Cinematic Releases: Wilson (2017) Reviewed

The delightful and always hilarious Woody Harrelson stars in this week's release of the charming comedic drama, Wilson

Based on Daniel Clowes' graphic novel work about a cynical man enduring the anti-social shell of his drawn out mid-life crises, Wilson gives Harrelson the room he needs to spread his wings as a dramatic lead. Often cast in support roles without the top billing he deserves, Harrelson anchors himself with a believable performance of darkly comedic material that will definitely speak volumes to people that have loved, lost, and fought their way back to the light. Those that have found themselves in a quandary of negativity and a life barren of friends or family will associate well with Wilson. His journey to self discovery and peace is a truly stunning portrait of how easily we can slip into sadness and pain when left to our own devices. Harrelson carries the weight of the film on his shoulders while a super talented and diverse support cast gives him a solid foundation. 
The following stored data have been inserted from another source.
Relaxed structures: Sc2InN3

In Sc2InN3, every In atom was replaced by Al or Ga. Each began in the structure of Sc2InN3, and the atoms and the lattice relaxed within its symmetry.

Sc2InN3 (Pmmm), relaxed in PBEsol (VASP):
{"group": "Pmmm", "cell": {"a": 3.209, "b": 4.555, "c": 9.59}, "sites": [["In", "2t", 0.5, 0.5, 0.1701], ["N", "1d", 0.5, 0, 0.5], ["N", "1e", 0, 0.5, 0], ["N", "2r", 0, 0.5, 0.3424], ["N", "2s", 0.5, 0, 0.1672], ["Sc", "1a", 0, 0, 0], ["Sc", "1h", 0.5, 0.5, 0.5], ["Sc", "2q", 0, 0, 0.3348]]}

Sc2InN3 (Pmmm), relaxed in LDA (GPAW):
{"group": "Pmmm", "cell": {"a": 3.174, "b": 4.503, "c": 9.48}, "sites": [["In", "2t", 0.5, 0.5, 0.1702], ["N", "1d", 0.5, 0, 0.5], ["N", "1e", 0, 0.5, 0], ["N", "2r", 0, 0.5, 0.3425], ["N", "2s", 0.5, 0, 0.1672], ["Sc", "1a", 0, 0, 0], ["Sc", "1h", 0.5, 0.5, 0.5], ["Sc", "2q", 0, 0, 0.3348]]}

Sc2InN3 (Pmmm), relaxed in r2SCAN (VASP):
{"group": "Pmmm", "cell": {"a": 3.229, "b": 4.58, "c": 9.653}, "sites": [["In", "2t", 0.5, 0.5, 0.1696], ["N", "1d", 0.5, 0, 0.5], ["N", "1e", 0, 0.5, 0], ["N", "2r", 0, 0.5, 0.3412], ["N", "2s", 0.5, 0, 0.1671], ["Sc", "1a", 0, 0, 0], ["Sc", "1h", 0.5, 0.5, 0.5], ["Sc", "2q", 0, 0, 0.3346]]}

Sc2AlN3 (Pmmm), relaxed in PBEsol (VASP):
{"group": "Pmmm", "cell": {"a": 3.071, "b": 4.393, "c": 9.21}, "sites": [["Al", "2t", 0.5, 0.5, 0.1636], ["N", "1d", 0.5, 0, 0.5], ["N", "1e", 0, 0.5, 0], ["N", "2r", 0, 0.5, 0.3207], ["N", "2s", 0.5, 0, 0.1647], ["Sc", "1a", 0, 0, 0], ["Sc", "1h", 0.5, 0.5, 0.5], ["Sc", "2q", 0, 0, 0.3284]]}

Sc2AlN3 (Pmmm), relaxed in LDA (GPAW):
{"group": "Pmmm", "cell": {"a": 3.04, "b": 4.345, "c": 9.114}, "sites": [["Al", "2t", 0.5, 0.5, 0.1637], ["N", "1d", 0.5, 0, 0.5], ["N", "1e", 0, 0.5, 0], ["N", "2r", 0, 0.5, 0.3213], ["N", "2s", 0.5, 0, 0.1648], ["Sc", "1a", 0, 0, 0], ["Sc", "1h", 0.5, 0.5, 0.5], ["Sc", "2q", 0, 0, 0.3286]]}

Sc2GaN3 (Pmmm), relaxed in PBEsol (VASP):
{"group": "Pmmm", "cell": {"a": 3.113, "b": 4.443, "c": 9.285}, "sites": [["Ga", "2t", 0.5, 0.5, 0.1664], ["N", "1d", 0.5, 0, 0.5], ["N", "1e", 0, 0.5, 0], ["N", "2r", 0, 0.5, 0.328], ["N", "2s", 0.5, 0, 0.1656], ["Sc", "1a", 0, 0, 0], ["Sc", "1h", 0.5, 0.5, 0.5], ["Sc", "2q", 0, 0, 0.3294]]}

Sc2GaN3 (Pmmm), relaxed in LDA (GPAW):
{"group": "Pmmm", "cell": {"a": 3.083, "b": 4.393, "c": 9.194}, "sites": [["Ga", "2t", 0.5, 0.5, 0.1664], ["N", "1d", 0.5, 0, 0.5], ["N", "1e", 0, 0.5, 0], ["N", "2r", 0, 0.5, 0.3291], ["N", "2s", 0.5, 0, 0.1656], ["Sc", "1a", 0, 0, 0], ["Sc", "1h", 0.5, 0.5, 0.5], ["Sc", "2q", 0, 0, 0.3297]]}

Sc2GaN3 (Pmmm), relaxed in r2SCAN (VASP):
{"group": "Pmmm", "cell": {"a": 3.129, "b": 4.464, "c": 9.345}, "sites": [["Ga", "2t", 0.5, 0.5, 0.1661], ["N", "1d", 0.5, 0, 0.5], ["N", "1e", 0, 0.5, 0], ["N", "2r", 0, 0.5, 0.3268], ["N", "2s", 0.5, 0, 0.1654], ["Sc", "1a", 0, 0, 0], ["Sc", "1h", 0.5, 0.5, 0.5], ["Sc", "2q", 0, 0, 0.3289]]}

Sc2GaN3 (Pmmm), held on the lattice of Sc2InN3, relaxed in PBEsol (VASP):
{"group": "Pmmm", "cell": {"a": 3.209, "b": 4.555, "c": 9.59}, "sites": [["Ga", "2t", 0.5, 0.5, 0.1672], ["N", "1d", 0.5, 0, 0.5], ["N", "1e", 0, 0.5, 0], ["N", "2r", 0, 0.5, 0.3292], ["N", "2s", 0.5, 0, 0.1659], ["Sc", "1a", 0, 0, 0], ["Sc", "1h", 0.5, 0.5, 0.5], ["Sc", "2q", 0, 0, 0.3292]]}

Sc2GaN3 (Pmmm), held on the lattice of Sc2InN3, relaxed in LDA (GPAW):
{"group": "Pmmm", "cell": {"a": 3.174, "b": 4.503, "c": 9.48}, "sites": [["Ga", "2t", 0.5, 0.5, 0.1671], ["N", "1d", 0.5, 0, 0.5], ["N", "1e", 0, 0.5, 0], ["N", "2r", 0, 0.5, 0.3297], ["N", "2s", 0.5, 0, 0.1658], ["Sc", "1a", 0, 0, 0], ["Sc", "1h", 0.5, 0.5, 0.5], ["Sc", "2q", 0, 0, 0.3294]]}

Sc2GaN3 (Pmmm), held on the lattice of Sc2InN3, relaxed in r2SCAN (VASP):
{"group": "Pmmm", "cell": {"a": 3.229, "b": 4.58, "c": 9.653}, "sites": [["Ga", "2t", 0.5, 0.5, 0.1669], ["N", "1d", 0.5, 0, 0.5], ["N", "1e", 0, 0.5, 0], ["N", "2r", 0, 0.5, 0.3278], ["N", "2s", 0.5, 0, 0.1657], ["Sc", "1a", 0, 0, 0], ["Sc", "1h", 0.5, 0.5, 0.5], ["Sc", "2q", 0, 0, 0.3286]]}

Much like Clowes' Ghost World, this feature is a semi-realistic presentation of snarky humor, tons of unleashed profanity, and characters that feel relevant to the everyday human experience. We've met people like this before. We've bumped into them into cafes. We've dined with them. And we've been at the receiving end of their personal unhappiness. They're characters that exist in the same realm as us, living life and experiencing all its challenges. Wilson shows us the ups and downs. It gives us a heartfelt beginning and an end. And it puts us right in the middle of Wilson's quest for acceptance as he tries to find a definition for the time he may have wasted on being hard and unlikable. Remarkably, Harrelson's performance is an observation of how much he's learned as an actor as he shines from the bleakness of the beginning to the brightness of personal closure at the end. 

You guys got any of them Oscars over there? I sure could use one!
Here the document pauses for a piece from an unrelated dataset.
Relaxed structures: FeNiB2

One point defect at a time was put into FeNiB2: B vacancy (site 2 of 2); Fe-on-Ni antisite. The perfect cell has 24 atoms. Its lattice was held, and the atoms relaxed.

A neutral Fe-on-Ni antisite in FeNiB2 (Amm2), 24-atom cell, spin-polarized, relaxed in PBEsol (VASP):
{"group": "Imm2", "cell": {"a": 5.982, "b": 8.564, "c": 7.271}, "sites": [["B", "2a", 0, 0, 0.6789], ["B", "2b", 0, 0.5, 0.1692], ["B", "4c", 0.249, 0.5, 0.3218], ["B", "4d", 0, 0.1685, 0.1779], ["B", "4d", 0, 0.3365, 0.679], ["B", "8e", 0.2477, 0.3356, 0.8219], ["Fe", "2b", 0, 0.5, 0.8846], ["Fe", "4c", 0.2432, 0, 0.108], ["Fe", "8e", 0.2456, 0.1661, 0.6105], ["Ni", "2a", 0, 0, 0.3936], ["Ni", "4d", 0, 0.1669, 0.8938], ["Ni", "4d", 0, 0.3348, 0.3914]]}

Laura Dern and Woody have a natural chemistry that flows perfectly on the screen while their gothy, teenage counterpart (Isabella Amara) plays the angst ridden third wheel with ease. Her performance fits perfectly with older, more experienced actors. Judy Greer also has a support role that feels awfully close to other things she's done before. However, she also has an uncanny sense of chemistry with Harrelson. Their moments together feel like they've known each other for years. Other bit parts are played by Mary Lynn Rajskub, Margo Martindale, and an angry David Warshofsky. 

If you enjoyed films like Ghost World or Art School Confidential, this version of Wilson will be right up your alley. With a great script and wonderful acting all around, this is an early year character study that deserves many accolades. Seeing Laura Dern age gracefully for the camera and watching Woody Harrelson continue to push himself as an actor are two reasons to see this movie in theaters. I honestly cannot suggest this movie enough. Harrelson deserves an Oscar nod for this one.